From the top of the entries below through the line containing "dangling bond of", return every line exactly as written, please, and stop there.

# # # #

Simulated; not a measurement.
{"title": "the dangling bond of (*Si)₃Si• taking F from FNO, on Si(111), with one H on each top Si atom", "sort": "a dangling bond's halogenation", "process": "chemical etching, by neutral molecules or atoms in a vacuum, with no ions, light or solvent", "equation": "(*Si)₃Si• + FNO(g) → (*Si)₃SiF + NO(g)", "notation": "A star marks an atom that is bound to the rest of the solid, a dot a dangling bond, and (g) one molecule or atom in the gas.", "surface": "Si(111), with one H on each top Si atom. On the reacting Si atom, H was taken off, which leaves a dangling bond.", "molecules": ["FNO, nitrosyl fluoride"], "series": [{"series": "A dangling bond takes a halogen from a molecule (the surface: Si(111), with one H on each top Si atom; the site: 1; the atom's end groups: none; the atom's bonds to the solid: 3)", "what_changes": "the etchant", "here": "FNO"}, {"series": "A dangling bond takes a halogen from a molecule (the etchant: FNO; the atom's end groups: none; the atom's bonds to the solid: 3)", "what_changes": "the surface and its site", "here": "Si(111), with one H on each top Si atom; site 1; (*Si)₃Si"}], "method": {"slab": "The slab was cut from the bulk crystal, with 3 bilayers and an H-capped back. The lowest bilayer and its H are held. For this record DFT relaxed all but the 27 held atoms of the slab's 71 (Si₅₄H₁₇), in a periodic cell of 11.53 by 11.53 Å at 120° (1.15 nm²) that is 27.5 Å high. The cell's sides and the held atoms' places were set beforehand, with our DFT code, another plane-wave PAW code.", "dft": "Plane-wave PAW DFT in VASP 6.6.1, with a cutoff of 500 eV, a 2×2 mesh of k-points shifted from Γ by 0.5 and 0.5 of a step, Gaussian smearing of 0.01 eV and a dipole correction. Each gas is one molecule in a box, at the same cutoff. The PAW datasets are VASP's F_GW_new, H_GW, 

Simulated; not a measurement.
{"formula": "Ca5La", "space_group": "Amm2", "property": "relaxed structure and formation energy", "method": {"name": "r²SCAN", "program": "dft", "known_error": "On alloys and other crystals with few anions or none in our tests, it missed measured formation enthalpies by 0.05 eV per atom and volumes by 1.5% on average. Its competing phases and elements may have used any of our builds. Put on one zero, their energies agreed within 0.13 meV per atom in nine of ten, but about one magnetic run in fifty ended in another state."}, "notes": ["A learned potential took the relaxation's first steps, and DFT finished it. No distortion of lower symmetry was looked for, except any that an order of spins or orbitals brings, so the crystal may be unstable against one.", "The hull is built from a list of measured and predicted phases of these elements, in the same method. Most of those were relaxed by a learned potential and then loosely by DFT, which in a few left the potential's cell as it was.", "The states at the Fermi level are averaged over about 0.1 eV.", "A label such as Ca1 counts that element's sites, in the structure's order.", "The formation energy is relative to fcc Ca and double hcp La.", "r²SCAN can give a metal moments that are too large, or that the real one lacks, and can choose the wrong order."], "caution": "Some of these results are doubtful; see the notes after them.", "structure": {"cell": {"a": 6.39, "b": 3.874, "c": 20.517}, "sites": [["Ca", "2a", 0, 0, 0], ["Ca", "2a", 0, 0, 0.3313], ["Ca", "2a", 0, 0, 0.6649], ["Ca", "2b", 0.5, 0, 0.4423], ["Ca", "2b", 0.5, 0, 0.7736], ["La", "2b", 0.5, 0, 0.1095]], "relaxed_in": "r²SCAN", "before_relaxation": {"source": "a calculated one from the Alexandria database", "space_group": "Amm2", "cell": {"a": 6.368, "b": 3.822, "c": 20.238}, "sites": [["Ca", "2a", 0, 0, 0], ["Ca", "2a", 0, 0, 0.331], ["Ca", "2a", 0, 0, 0.6635], ["Ca", "2b", 0.5, 0, 0.4416], ["Ca", "2b", 0.5, 0, 0.7725], ["La", "2b", 0.5, 0, 0.1069]]}}, "values": {"formation_energy_eV_per_atom": 0.022, "energy_above_hull_meV_per_atom": 22, "cohesive_energy_eV_per_atom": 2.37, "band_gap_eV": 0.0, "states_at_fermi_level_per_eV_per_atom": 0.77, "unenhanced_sommerfeld_coefficient_mJ_per_K2_per_mol_of_atoms": 1.82, "density_g_per_cm3": 2.22, "volume_Å3_per_atom": 42.33, "magnetic_order": "ferromagnetic", "kind_of_order_is_decided_in_this_method": true, "net_moment_μB_per_formula_unit": 0.84, "dimensions_of_bonding": 3, "is_polar": true, "nearest_neighbours_Å": {"Ca–Ca": 3.87, "La–La": 3.87}, "neighbours": {"Ca1": "10 Ca at 3.87 to 3.97 Å and 2 La at 3.91 Å [anticuboctahedron]", "Ca2": "12 Ca at 3.87 to 3.97 Å [anticuboctahedron]", "Ca3": "8 Ca (2 at 3.87, 4 at 3.90 and 2 at 3.93 Å) and 4 La at 3.91 Å [anticuboctahedron]", "Ca4": "10 Ca (2 at 3.87, 6 at 3.92 and 2 at 3.97 Å) and 2 La at 3.94 Å [anticuboctahedron]", "Ca5": "10 Ca at 3.87 to 3.97 Å and 2 La at 3.88 Å [anticuboctahedron]", "La": "2 La at 3.87 Å and 10 Ca (2 at 3.88, 6 at 3.91 and 2 at 3.94 Å) [anticuboctahedron]"}, "lowest_mixture_of_other_formulas": [{"formula": "Ca", "share_of_atoms": 0.833}, {"formula": "La", "share_of_atoms": 0.167}], "energy_above_that_mixture_meV_per_atom": 22}, "notes_on_the_results": {"notes": ["Another structure of this formula, one from Alexandria in space group P-6m2, lies 17 meV per atom below the crystal. That structure has a formation energy of 0.006 eV per atom and 42.4 Å³ per atom, and is listed with 6 atoms in its primitive cell. On its own mesh of k-points, that structure's gap is zero in r²SCAN."]}, "run_times": {"relaxation_and_ground_state": ["The learned potential PET-MAD, first guess at the structure, which DFT may not use (6 atoms): 8 s on 4 vCPUs (AMD EPYC).", "r²SCAN single point, 5 runs (6 atoms): from 19 s (160 k-points, light settings) to 81 s (240 k-points, spin-polarised, light settings) on 4 vCPUs (Intel Xeon), summing to 4.3 min.", "r²SCAN single point, 6 runs (spin-polarised, light settings): from 12 s (12 atoms, 80 k-points) to 2.0 min (24 atoms, 60 k-points) on 16 vCPUs, summing to 5.2 min.", "r²SCAN relaxation, 4 runs (spin-polarised): from 44 s (6 atoms, 360 k-points, 3 steps) to 97 s (6 atoms, 144 k-points, 5 steps) on 16 vCPUs, summing to 4.8 min.", "r²SCAN single point with band energies (6 atoms, 360 k-points, bands at 186 k-points, spin-polarised): 69 s on 16 vCPUs (Intel Xeon).", "Together these used 3.3 vCPU-hours."]}}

{"agree": 3, "disagree": 0}, "on_each_pair's_order": {"agree": 3, "disagree": 0}, "mean_difference": -0.847, "mean_absolute_difference_as_percent_of_the_mean_size": 14.8, "mean_absolute_difference_in_changes_between_members_as_percent_of_their_mean_size": 2.4}, "ωB97M-V against r²SCAN+rVV10": {"on_each_member's_sign": {"agree": 3, "disagree": 0}, "on_each_pair's_order": {"agree": 3, "disagree": 0}, "mean_difference": -0.42, "mean_absolute_difference_as_percent_of_the_mean_size": 7.3, "mean_absolute_difference_in_changes_between_members_as_percent_of_their_mean_size": 19.4}, "RPBE against r²SCAN+rVV10": {"on_each_member's_sign": {"agree": 3, "disagree": 0}, "on_each_pair's_order": {"agree": 3, "disagree": 0}, "mean_difference": -1.85, "mean_absolute_difference_as_percent_of_the_mean_size": 32.3, "mean_absolute_difference_in_changes_between_members_as_percent_of_their_mean_size": 9.7}}}, {"quantity": "the energy of the whole removal from the bulk crystal, in eV", "methods_and_checks": ["A model of a step in thermal atomic layer etching. Materials and reagents are varied systematically, so this pair needn't be a known or workable etch. Each value is the energy of its equation's right side less the left, so a large positive one is a very unfavourable step. What isn't in square brackets is a gas. Each gas is the one written molecule, though some would condense or form dimers, as those of Al and Ga do strongly. Plane-wave PAW DFT, with no zero-point terms. Learned potentials proposed the structures, r²SCAN+rVV10 converged them, and any other method is a single point on those. RPBE has no dispersion term, so can put a state that dispersion binds, as it does a large adsorbed molecule, far too high. This sort missed our check against the temperatures at which chlorosilanes and TiCl₄ begin to etch fluoride powders, which tests only an order. Over 17 cases, the energy of an atom's whole removal from one flat face in r²SCAN+rVV10 put 28 of 38 like pairs (74%) in the measured order, where the mark was 75% and chance gives 50%. Those cases rest on seven slabs, and no other ligand or sort of surface was tested. With two or more ligands on the atom, one search alone can miss a far lower form. On matching slabs of Hf and Zr compounds, its summed uptakes agreed within about 0.2 eV for one ligand, but with more they differed by 0.6 to 1.5 eV in 10 of 38 pairs. With a deeper search on both, 10 of 64 pairs still differed by 0.5 to 3.0 eV."], "members": [{"member": "1", "note": "[In's share of the crystal] + H₂ → InHF₂ + HF.", "r²SCAN+rVV10": 3.75, "HSE06-D3(BJ)": 3.24, "rev-vdW-DF2": 2.97, "RPBE": 1.98, "ωB97M-V": 3.48}, {"member": "2", "note": "[In's share of the crystal] + 2 H₂ → InH₂F + 2 HF.", "r²SCAN+rVV10": 4.24, "HSE06-D3(BJ)": 3.56, "rev-vdW-DF2": 3.44, "RPBE": 2.41, "ωB97M-V": 3.86}, {"member": "3", "note": "[In's share of the crystal] + 3 H₂ → InH₃ + 3 HF.", "r²SCAN+rVV10": 4.99, "HSE06-D3(BJ)": 4.12, "rev-vdW-DF2": 4.19, "RPBE": 3.1, "ωB97M-V": 4.48}], "agreement": {"margin": 0.03, "all methods but RPBE": {"on_each_member's_sign": {"agree": 3, "disagree": 0}, "on_each_pair's_order": {"agree": 3, "disagree": 0}}, "all methods": {"on_each_member's_sign": {"agree": 3, "disagree": 0}, "on_each_pair's_order": {"agree": 3, "disagree": 0}}, "HSE06-D3(BJ) against r²SCAN+rVV10": {"on_each_member's_sign": {"agree": 3, "disagree": 0}, "on_each_pair's_order": {"agree": 3, "disagree": 0}, "mean_difference": -0.687, "mean_absolute_difference_as_percent_of_the_mean_size": 15.9, "mean_absolute_difference_in_changes_between_members_as_percent_of_their_mean_size": 29.0}, "rev-vdW-DF2 against r²SCAN+rVV10": {"on_each_member's_sign": {"agree": 3, "disagree": 0}, "on_each_pair's_order": {"agree": 3, "disagree": 0}, "mean_difference": -0.793, "mean_absolute_difference_as_percent_of_the_mean_size": 18.3, "mean_absolute_difference_in_changes_between_members_as_percent_of_their_mean_size": 1.6}, "ωB97M-V against r²SCAN+rVV10": {"on_each_member's_sign": {"agree": 3, "disagree": 0}, "on_each_pair's_order": {"agree": 3, "disagree": 0}, "mean_difference": -0.387, "mean_absolute_difference_as_percent_of_the_mean_size": 8.9, "mean_absolute_difference_in_changes_between_members_as_percent_of_their_mean_size": 19.4}, "RPBE against r²SCAN+rVV10": {"on_each_member's_sign": {"agree": 3, "disagree": 0}, "on_each_pair's_order": {"agree": 3, "disagree": 0}, "mean_difference": -1.83, "mean_absolute_difference_as_percent_of_the_mean_size": 42.3, "mean_absolute_difference_in_changes_between_members_as_percent_of_their_mean_size": 9.7}}}, {"quantity": "the energy to take up the last ligand from another reagent, in eV", "methods_and_checks": ["A model of a step in thermal atomic layer etching. Materials and reagents are varied systematically, so this pair needn't be a known or workable etch. Each value is the energy of its equation's right side less the left, so a large positive one is a very unfavourable step. What isn't in square brackets is a gas. Each gas is the one written molecule, though some would condense or form dimers, as those of Al and Ga do strongly. Plane-wave PAW DFT, with no zero-point terms. Learned potentials proposed the structures, r²SCAN+rVV10 converged them, and any other method is a single point on those. RPBE has no dispersion term, so can put a state that dispersion binds, as it does a large adsorbed molecule, far too high. This sort missed our check against the temperatures at which chlorosilanes and TiCl₄ begin to etch fluoride powders, which tests only an order. Over 17 cases, the energy of an atom's whole removal from one flat face in r²SCAN+rVV10 put 28 of 38 like pairs (74%) in the measured order, where the mark was 75% and chance gives 50%. Those cases rest on seven slabs, and no other ligand or sort of surface was tested. With two or more ligands on the atom, one search alone can miss a far lower form. On matching slabs of Hf and Zr compounds, its summed uptakes agreed within about 0.2 eV for one ligand, but with more they differed by 0.6 to 1.5 eV in 10 of 38 pairs. With a deeper search on both,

# # # #

Finished exercise:
Simulated; not a measurement.
{"title": "the dangling bond of (*Si)₃Si• taking F from FNO, on Si(111), with one H on each top Si atom", "sort": "a dangling bond's halogenation", "process": "chemical etching, by neutral molecules or atoms in a vacuum, with no ions, light or solvent", "equation": "(*Si)₃Si• + FNO(g) → (*Si)₃SiF + NO(g)", "notation": "A star marks an atom that is bound to the rest of the solid, a dot a dangling bond, and (g) one molecule or atom in the gas.", "surface": "Si(111), with one H on each top Si atom. On the reacting Si atom, H was taken off, which leaves a dangling bond.", "molecules": ["FNO, nitrosyl fluoride"], "series": [{"series": "A dangling bond takes a halogen from a molecule (the surface: Si(111), with one H on each top Si atom; the site: 1; the atom's end groups: none; the atom's bonds to the solid: 3)", "what_changes": "the etchant", "here": "FNO"}, {"series": "A dangling bond takes a halogen from a molecule (the etchant: FNO; the atom's end groups: none; the atom's bonds to the solid: 3)", "what_changes": "the surface and its site", "here": "Si(111), with one H on each top Si atom; site 1; (*Si)₃Si"}], "method": {"slab": "The slab was cut from the bulk crystal, with 3 bilayers and an H-capped back. The lowest bilayer and its H are held. For this record DFT relaxed all but the 27 held atoms of the slab's 71 (Si₅₄H₁₇), in a periodic cell of 11.53 by 11.53 Å at 120° (1.15 nm²) that is 27.5 Å high. The cell's sides and the held atoms' places were set beforehand, with our DFT code, another plane-wave PAW code.", "dft": "Plane-wave PAW DFT in VASP 6.6.1, with a cutoff of 500 eV, a 2×2 mesh of k-points shifted from Γ by 0.5 and 0.5 of a step, Gaussian smearing of 0.01 eV and a dipole correction. Each gas is one molecule in a box, at the same cutoff. The PAW datasets are VASP's F_GW_new, H_GW, 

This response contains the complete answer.